Estimation of groundwater evaporation and salt flux from Owens Lake, California, USA

Abstract

Groundwater evaporation and subsequent precipitation of soluble salts at Owens Lake in eastern California have created one of the single largest sources of airborne dust in the USA, yet the evaporation and salt flux have not been fully quantified. In this study, we compare eddy correlation, microlysimeters and solute profiling methods to determine their validity and sensitivity in playa environments. These techniques are often used to estimate evaporative losses, yet have not been critically compared at one field site to judge their relative effectiveness and accuracy. Results suggest that eddy correlation methods are the most widely applicable for the variety of conditions found on large playa lakes. Chloride profiling is shown to be highly sensitive to thermal and density-driven fluxes in the near surface and, as a result, appears to underestimate yearly groundwater evaporation.

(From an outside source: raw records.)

First-principles data

compound  space group  system  functional  remark  result  experiment
Hf1 Nb1 S4  P2/m, no. 10  two-dimensional crystal, 1 layer  PBE+D3(BJ)  -  density of states within about 0.2 eV of the Fermi level 0.413 states/eV per atom  -
ordered In0.5Al0.25Ga0.25N  Pm, no. 6  -  revPBE  -  calculated band gap 0.62 eV  -
Gd1 Pd3 (111) surface  Pm-3m, no. 221  9.4 Å film  DFT (PBEsol)  -  mean distance to the nearest neighbour 2.819 Å; distance between the film's outermost nuclei 7.191 Å; shortest distance between two atoms 2.805 Å  -
LiBaP  P31m  C substituting for P (next to 3 Ba and 6 Li), 1 in 9  DFT-LDA  doubtful: it includes the strain energy of another functional's geometry  substitution energy 5.35 eV  -
layered hexagonal AlN  P63/mmc  -  HSE06@PBE  -  calculated smallest direct gap 4.517 eV  AlN (F-43m): smallest direct gap 5.93 eV (film, spectroscopic ellipsometry)
Nb2 Se6 Ta1  C2/m, no. 12  two-dimensional crystal, 1 layer  PBE+D3(BJ)  -  density of states within about 0.2 eV of the Fermi level 0.657 states/eV per atom  -
Al1 B1 N2 (11-20) surface  P3m1, no. 156  7.1 Å film  DFT (PBEsol)  -  surface energy 1.18 J/m²  -
CaMgGe  F-43m  -  r2SCAN meta-GGA  -  volume 25.7 Å³ per atom  -
Li4NH  I41/a  -  r2SCAN meta-GGA  -  lattice constant a 4.832 Å; lattice constant c 9.833 Å  a = 4.877, c = 9.877 Å (293 K, diffraction)
O3 Rb2 Sn2  R-3m, no. 166  -  DFT (PBEsol)  -  volume 22.9 Å³ per atom  volume 23.07 Å³/atom (diffraction)
L12 AuCu3 (111) surface  -  6.4 Å film  SevenNet-0 (machine-learned potential)  -  surface energy 1.09 J/m²  -
RuFe2Ni  P4/mmm  -  SevenNet-l3i5 (machine-learned potential)  -  volume 12.1 Å³ per atom  -
As2 Ga6 P3 Sb1  Pm, no. 6  -  DFT (PBEsol)  -  hole mass (harmonic mean over directions) 0.124 m_e; shear modulus (Hill average) 44.74 GPa; Young's modulus (Hill average) 111.2 GPa; energy of mixing from Ga2PAs and Ga2PSb in the Pm structure 11.72 meV/atom; Poisson's ratio (Hill average) 0.243; Vickers hardness (empirical estimate) 6.756 GPa  -
Ga2TeSe  -  sheet  HSE06 hybrid DFT  -  calculated widest gap near the Fermi level 2.184 eV; calculated gap between filled and empty levels 2.184 eV  -
Li3Sb (trilithium antimonide)  Pm-3m, no. 221  neutral Li_Sb center, 32-atom cell, Li-rich  revTPSS  doubtful: it includes the strain energy of another functional's geometry  formation energy -1.35 eV  -
α-cristobalite silicon dioxide (001) surface  -  5.3 Å film  vdW-DF-cx  -  ionization potential 8.10 eV  SiO2 (amorphous): ionisation energy 9.4 eV
gamma-cuprous bromide  -  Ni_Cu center, 1 in 16  DFT (PBEsol)  -  net spin moment of the cell 1.001 μB; largest spin moment on one atom 0.730 μB  -
Al2 Ga2 Ge1 O8  C2/m, no. 12  -  HSE06@PBE  -  calculated widest gap near the Fermi level 4.948 eV; calculated gap between filled and empty levels 4.948 eV  -
Co1 In2 Ni1  P4/mmm, no. 123  -  DFT-LDA  -  calculated band gap 0.00 eV  -
Cr3 Mo1 O8  Pm, no. 6  N_O center (site 1 of 8), 6.25% N  DFT (PBE)  doubtful: the cells may differ in a second way, such as a distortion that only some of them made, so their differences needn't come from the stated change  lattice constant a 4.879 Å; lattice constant b 2.905 Å; lattice constant c 9.413 Å; mean distance from the doped site to its 3 nearest neighbours 1.858 Å; change in volume per atom -0.579 %  -
WMoSe4  Pmmn  sheet, 1 layer  HSE06@PBE  -  ionization potential 5.32 eV  -
IrRhAl2  P4/mmm  (110) surface, 8.4 Å film  PET-MAD-S 1.6 (machine-learned potential)  -  surface energy 2.16 J/m²  -
Cd2 Mg1 Te3 (11-20) surface  P3m1, no. 156  4.6 Å film  DFT (PBE)  -  mean distance to the nearest neighbour 2.761 Å; distance between the film's outermost nuclei 2.847 Å; shortest distance between two atoms 2.738 Å  -
ordered AlP0.25As0.5Sb0.25  P-42m, no. 111  -  r2SCAN meta-GGA  -  transverse speed of sound in a polycrystal 3.445 km/s; elastic Debye temperature 396.1 K  -
NiFe  C2/m  (100) surface, 4.1 Å film  r2SCAN meta-GGA  doubtful: it includes the strain energy of another functional's geometry  surface energy 2.03 J/m²  -
MoReS2Se2  Cm  sheet, 1 layer  DFT-LDA  -  calculated band gap 0.00 eV  -
karrooite (magnesium dititanate)  -  (001)-oriented surface, 15.2 Å film  DFT-LDA  doubtful: it includes the strain energy of another functional's geometry  surface energy 1.62 J/m²  -
BaCO3 (barium carbonate)  Pnma, no. 62  (001)-oriented surface, 17.8 Å film  DFT-LDA  -  electron affinity 0.73 eV  -
ordered Rb0.5K0.5CuO2  Amm2, no. 38  -  PW91  doubtful: it includes the strain energy of another functional's geometry  formation energy -1.04 eV per atom  -
Al2CO (aluminium monoxycarbide)  P-6m2, no. 187  (11-20)-oriented surface, 6.9 Å film  r2SCAN meta-GGA  -  ionization potential 5.38 eV  -
GaBi (gallium bismide)  P4/nmm, no. 129  Cd_Ga center, 12.5% Cd  DFT (PBE)  -  density of states within about 0.4 eV of the Fermi level 0.404 states/eV per atom  -
As2 In6 P1 Sb3  P3m1, no. 156  -  DFT (PBE)  -  volume 32.5 Å³ per atom  -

Yearly mean groundwater evaporation from the playa surface estimated from the three study areas was found to range from 88 to 104 mm year −1, whereas mean evaporation from the brine-covered areas was 872 mm year −1. Uncertainties on these mean rates were estimated to be ±25%, based on comparisons between eddy correlation and lysimeter estimates. On a yearly basis, evaporation accounts for approximately 47 × 10 6 m 3 of water loss from the playa surface and open-water areas of the lake. Over the playa area, as much as 7.5 × 10 8 kg (7.5 × 10 5 t) of salt are annually concentrated by evaporation at or near the playa surface, much of which appears to be lost during dust storms in area.